BEFORE the mysterious circumstances in which Jamaatul Ahrar spokesperson Ehsanullah Ehsan came to be in custody of Pakistan’s security forces could be fully explained, a sensational new twist in the story has overtaken the previous unanswered questions. In what has now become a familiar and expertly produced mode of confession, portions of Ehsan’s videotaped confession have been made public by the ISPR and broadcast around the country. The self-confessed terrorist, who has claimed responsibility on behalf of the Jamaatul Ahrar for some of the worst militant attacks in Pakistan, has alleged that in recent years Afghan and Indian intelligence agencies have supported and financed the banned Tehreek-i-Taliban Pakistan and directed attacks inside Pakistan. The claim is neither new nor surprising and no serious observer of the region can believe it is without merit. The degree to which Afghan and Indian intelligence agencies may be supporting anti-Pakistan militants in their war against this country can be debated, but there is far too much circumstantial evidence, even without Ehsan’s allegations, to deny the link between Afghanistan, India and anti-Pakistan militants who have found sanctuary in Afghanistan.

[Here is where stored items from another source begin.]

diamond cubic Si (space group Fd-3m), Cu on Si's site, charge +1, spin 1, about C3v symmetry, nucleus: Si with 4 Si at 2.35 to 2.36 Å, 3.85 Å from the atom with the most spin, mean of 6 alike | r2SCAN on HSE06 geometries (remark: the ground state is unsure; the isotropic part lacks core polarization) | isotropic ²⁹Si hyperfine coupling a -5.25 MHz | axial ²⁹Si hyperfine coupling b (A∥ = a + 2b) -2.11 MHz
α-quartz SiO2 (space group P3221, #154), O-site Se, charge -1, spin 1/2, about C1 symmetry, nucleus: Si with 3 O at 1.67 to 1.69 Å and 1 Se at 2.43 Å, with the most spin | hybrid DFT (HSE06) (remark: this charge is never the stable one; the isotropic part lacks core polarization) | isotropic ²⁹Si hyperfine coupling a -1056 MHz | axial ²⁹Si hyperfine coupling b (A∥ = a + 2b) -38.3 MHz
4H-SiC (space group P63mc), interstitial Ti, 4H polytype, charge +1, spin 3/2, about C3v symmetry, nucleus: Si with 4 C at 1.79 to 1.98 Å and 1 Ti at 2.22 Å, 2.22 Å from the atom with the most spin, mean of 3 alike | PBEsol on HSE06 geometries (remark: the isotropic part lacks core polarization) | isotropic ²⁹Si hyperfine coupling a -9.09 MHz | axial ²⁹Si hyperfine coupling b (A∥ = a + 2b) -1.87 MHz
beta-Si3N4 (space group P63/m, #176), C-B pair (C_{N}–B_{Si}), charge +1, spin 1/2, on the N site with 3 Si at a mean 1.73 Å, about C1 symmetry, nucleus: Si with 3 N at 1.72 to 1.73 Å and 1 C at 1.88 Å, 1.88 Å from the atom with the most spin | DD-PBE0 on HSE06 geometries (remark: the isotropic part lacks core polarization) | isotropic ²⁹Si hyperfine coupling a 36.2 MHz | axial ²⁹Si hyperfine coupling b (A∥ = a + 2b) -2.33 MHz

compound & symmetry & system & theory & remark & result \\
\hline
ordered Na0.5Li0.5Ta0.5Nb0.5O3 & C2 & under biaxial strain of +2% in the (100) plane & GLLB-SC & doubtful & harmonic average of the effective mass of holes over crystal directions 4.198 m_e \\
YLaAl2O6 & P21/c & - & HSE06@PBE & - & calculated band gap Eg 5.03 eV \\
B2 NiMn & - & - & DFT (PBEsol) & - & total magnetic moment per atom 2.16 μB per atom \\
hafnium disulphide & - & 2D form & DFT (PBEsol) & - & formation energy per atom -1.61 eV per atom \\
ordered Cd0.5Hg0.5S0.5Te0.5 & P2 & under biaxial strain of +1.5% in the (100) plane & DFT (PBE) & - & electron band mass 0.19 m_e \\
ordered In0.5Ga0.5As0.25Sb0.75 & Cm & under biaxial strain of +1.5% in the (001) plane & DFT (PBEsol) & - & longest center-to-vertex distance in the Ga coordination polyhedron 2.690 Å; ε⊥ (normal to the (001) plane) -1.317 % \\
Ni2Cu & I4/mmm & under biaxial strain of +2% in the (001) plane & DFT (PBEsol) & - & total magnetic moment per atom 0.30 μB per atom \\
AuAg2Bi2 & Cmce & under 1 GPa & PET-OMAD-S (machine-learned potential) & - & mean atomic volume 22.2 Å^3/atom \\
K3PS4 & I-42m & - & DFT (PBEsol) & doubtful: it includes the strain energy of another functional's geometry & formation energy per atom -0.89 eV per atom \\
Fe2PBr & R-3m & - & revTPSS & - & mean atomic volume 14.6 Å^3/atom \\
Hf3ZrO8 & P-42m & +2.4% biaxial strain in the (001) plane & DFT (PBE) & - & ε⊥ (normal to the (001) plane) -0.863 % \\
GeSc2Se2Te2 & I-4m2 & under biaxial strain of -0.8% in the (001) plane & DFT (r2SCAN) & - & calculated smallest direct gap 0.455 eV \\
Computed values

AM05 gives ScGaAl2N4 (space group P3m1) an average electron effective mass of 0.92 m0. DFT (PBE) predicts that CdZnTe2 (space group R3m) (+2% biaxial strain in the (0001) plane) has a directionally averaged hole effective mass (harmonic mean) of 0.568 m0, a strain energy per atom of 5.570 meV atom⁻¹ and a mean in-plane stress (negative in compression) of 1.347 GPa. DFT (PBEsol) predicts that TaMoW2 (space group F-43m) has a density of electronic states g(E) within roughly 0.2 eV on either side of the Fermi level of 0.423 states/eV per atom, a ⟨v$_{F}$⟩ of 7.629 10⁵ m/s, a G$_{H}$ of 128.0 GPa, a Young's modulus E in the Hill approximation of 334.3 GPa, a stiffness matrix element C11 of 491.1 GPa and a stiffness matrix element C12 of 184.4 GPa. DFT (PBE) predicts that rock salt SrS (space group Fm$\bar{3}$m, #225) (+1.2% biaxial strain in the (110) plane) has a density of 3.510 g/cm^3, a mean nearest-neighbour (NN) spacing of 3.038 Å, a shortest center-to-vertex distance in the S coordination polyhedron of 3.038 Å, a first-shell S bond distance (max.) of 3.067 Å and an out-of-plane strain ε$_{⊥}$ for the (110) orientation of -0.734 %. Experiment gives unstrained SrS (NaCl type, Fm-3m) a density of 3.7 g/cm³. DFT (PBE) gives Co4 Fe3 Ni5 (space group Pmm2, #25) (+5.4% shear strain between [001] and [010]) a magnetization M of 1.4 μB/atom. PET-MAD-S 1.6 (machine-learned potential) predicts that Y1 Zr2 (space group R$\bar{3}$m, #166) has a cell volume per atom of 26 Å^3/atom. PET-OMat-S (machine-learned potential) predicts that Co1 Cu1 Ni1 (space group I4mm, #107) (-0.5% uniaxial strain along [110]) has a strain energy per atom of 0.099 meV atom⁻¹ and a uniaxial stress (tension positive) of -0.582 GPa. DFT (PBE) predicts that Cu2 Pt1 (space group P$\bar{3}$m1, #164) has a density of electronic states g(E) within roughly 0.2 eV on either side of the Fermi level of 0.362 states/eV per atom and a ⟨v$_{F}$⟩ of 8.192 10⁵ m/s. PBEsol+D3(BJ) gives wurtzite AlAs (space group P6$_{3}$mc, #186) (-3% biaxial strain in the (0001) plane) a computed smallest direct gap of 1.978 eV. When unstrained AlAs (cubic, F-43m) is measured, the smallest direct gap is 2.95 eV. HSE06@PBE predicts that AlSb (space group F-43m) has a computed VBM–CBM gap of 1.7 eV. Experimentally, it has a band gap of 1.6 eV (zincblende, 0 K). DFT (PBEsol) gives Ca1 I1 P1 Sr1 (space group P4/mmm, #123) a stiffness matrix element C33 of 125.8 GPa and a stiffness matrix element C44 of 15.61 GPa. DFT (PBE) gives Cu1 O1 (space group P4$_{2}$/mmc, #131) (+2% uniaxial strain along [100], other dimensions held) a density of electronic states g(E) within roughly 0.2 eV on either side of the Fermi level of 0.561 states/eV per atom, a ⟨v$_{F}$⟩ of 2.935 10⁵ m/s, a strain energy per atom of 2.499 meV atom⁻¹ and a uniaxial stress (tension positive) of 3.780 GPa.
Calculated properties

According to r²SCAN, Rb$_3$AsO$_4$ (Pnma, orthorhombic) has an average volume per atom of 20.4 Å³/atom.
At the r²SCAN level, NaGaO2 (R-3m) shows an average volume per atom of 10.2 Å³/atom. Measurements on NaGaO2 (Pna21) find a volume of 13.12 Å³/atom (diffraction).
At the r²SCAN level, PrCoSb3 (Pbcm) shows an average volume per atom of 24.1 Å³/atom.
According to r²SCAN, Ca$_2$Ni$_3$AlSi$_4$ (P$\bar{4}$m2, tetragonal) has an average volume per atom of 15.6 Å³/atom.
According to r²SCAN, Ba$_3$LuB$_9$O$_{18}$ (P6$_3$/m, hexagonal) has an average volume per atom of 12.1 Å³/atom.
According to r²SCAN, Ca$_3$Pd$_4$In$_7$ (C2/m, monoclinic) has an average volume per atom of 22.5 Å³/atom.
At the r²SCAN level, CdRhNpO6 (P-31c) shows an average volume per atom of 13.1 Å³/atom.
At the r²SCAN+rVV10 level, CsLiTeBr$_6$ (P312, trigonal) shows an average volume per atom of 37.9 Å³/atom.
According to r²SCAN, BaAg$_4$Zn$_2$ (I4/mmm, tetragonal) has an average volume per atom of 20.3 Å³/atom.
At the r²SCAN+U level, CePuO$_5$ (C2/c, monoclinic) shows an average volume per atom of 16.0 Å³/atom.
At the r²SCAN level, TbB6 (Pm-3m) shows an average volume per atom of 9.8 Å³/atom.
At the r²SCAN level, ZrTi2Ta (P4/mmm) shows an average volume per atom of 19.3 Å³/atom.
At the r²SCAN+rVV10 level, Cs$_{10}$Te$_4$Se (I4/m, tetragonal) shows an average volume per atom of 55.9 Å³/atom.
According to r²SCAN+rVV10, Rb$_3$Ba$_2$NpTe$_6$ (C2/m, monoclinic) has an average volume per atom of 42.5 Å³/atom.
At the r²SCAN level, Sc$_4$Ir$_5$Ga (P4/mmm, tetragonal) shows an average volume per atom of 16.0 Å³/atom.
According to r²SCAN, LiPuO$_4$ (P2$_1$/c, monoclinic) has an average volume per atom of 12.9 Å³/atom.
According to r²SCAN, CaPtIn$_4$ (Cmcm, orthorhombic) has an average volume per atom of 23.6 Å³/atom.
According to r²SCAN+U, K$_3$FeAs$_2$O$_6$ (P$\bar{3}$m1, trigonal) has an average volume per atom of 15.6 Å³/atom.
At the r²SCAN+rVV10 level, C$_{12}$H$_{24}$CdCl$_6$N$_4$O$_2$ (P$\bar{1}$, triclinic) shows an average volume per atom of 10.4 Å³/atom.
According to r²SCAN, MnRhCu14 (Amm2) has an average volume per atom of 11.8 Å³/atom.
At the r²SCAN level, LaScW$_2$C$_3$ (Cm, monoclinic) shows an average volume per atom of 15.0 Å³/atom.
According to r²SCAN+U, BaSr$_2$Y$_2$Cu$_2$PtO$_{10}$ (Cm, monoclinic) has an average volume per atom of 13.8 Å³/atom.
According to r²SCAN+rVV10, CsRb$_3$K$_4$I$_8$ (R$\bar{3}$m, rhombohedral) has an average volume per atom of 46.7 Å³/atom.
At the r²SCAN level, Mg8Pt4B (Fd-3m) shows an average volume per atom of 17.6 Å³/atom.
According to r²SCAN, Ti$_4$CuAu$_3$ (P4mm, tetragonal) has an average volume per atom of 16.2 Å³/atom.
At the r²SCAN level, TaAg2Au8 (Immm) shows an average volume per atom of 18.4 Å³/atom.
According to r²SCAN+rVV10, Ba$_3$Zn (Cmcm, orthorhombic) has an average volume per atom of 48.1 Å³/atom.
At the r²SCAN level, HfNi5P2 (Immm) shows an average volume per atom of 12.0 Å³/atom.
According to r²SCAN, Ba2GdRuO6 (Fm-3m) has an average volume per atom of 14.9 Å³/atom.
At the r²SCAN level, Ho5Ir2O12 (C2/m) shows an average volume per atom of 13.0 Å³/atom.
According to r²SCAN, Eu$_2$AgGa$_7$ (P$\bar{4}$m2, tetragonal) has an average volume per atom of 20.2 Å³/atom.
According to r²SCAN+U, Ra2UHfO6 (Fm-3m) has an average volume per atom of 16.5 Å³/atom.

Q: What does rev-vdW-DF2//r2SCAN+rVV10 give for phenylphosphonic acid adsorbed on bare Mo(110) (1.12 nm² cell) (remark: this method missed its lab check on desorption)?
A: The molecular ΔE_ads (negative for binding) is -3.79 eV.

Q: What does scalar-relativistic LDA give for the Ni–Tc pair (neutral atoms, isolated) (lowest electronic state found, relative to the separated-atom limit) (remark: not checked against measurements)?
A: The interatomic potential at 0.7 Å is 541.2 eV, the interatomic potential at 0.8 Å is 304.3 eV, the interatomic potential at 0.9 Å is 177.7 eV, the interatomic potential at 1 Å is 105.2 eV, the interatomic potential at 1.1 Å is 61.82 eV and the interatomic potential at 1.2 Å is 35.50 eV.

What is troubling, however, is the centrality that the so-called foreign hand claims have been given in the portions of the confession that have been broadcast. It has the potential to undermine the hard-won recognition in recent years that the fight against militancy is a local fight against local enemies who subscribe to an ideology that was locally developed. After years of reluctance, the security establishment has been in recent times more willing to acknowledge past mistakes and recognise that the war Pakistan has been plunged in is against militant networks that were once patronised by the state itself. Indeed, in former army chief Gen Raheel Sharif’s and current army chief Gen Qamar Bajwa’s unequivocal statements that both Pakistan and Afghanistan suffer from terrorism and that Pakistan will not tolerate militancy and terrorism of any stripe or hue, hopes were raised that a regional approach to fighting religiously inspired militancy with common ideological roots would take shape. Pakistan should emphatically press its case with Afghanistan and India that support for anti-Pakistan militancy will not be tolerated. What the country’s leadership must not do is create fresh confusion about who the real enemy is and thereby inadvertently create some sympathy for the Pakistani Taliban as misguided and manipulated fighters.

As for Ehsanullah Ehsan, he must face justice. In no circumstances should an individual who brashly and with a great deal of pride claimed responsibility for the slaughter of countless Pakistanis ever be allowed to escape punishment. There are no conceivable circumstances, no tactical gains or operational information that Ehsan can offer to justify ever being a free man again.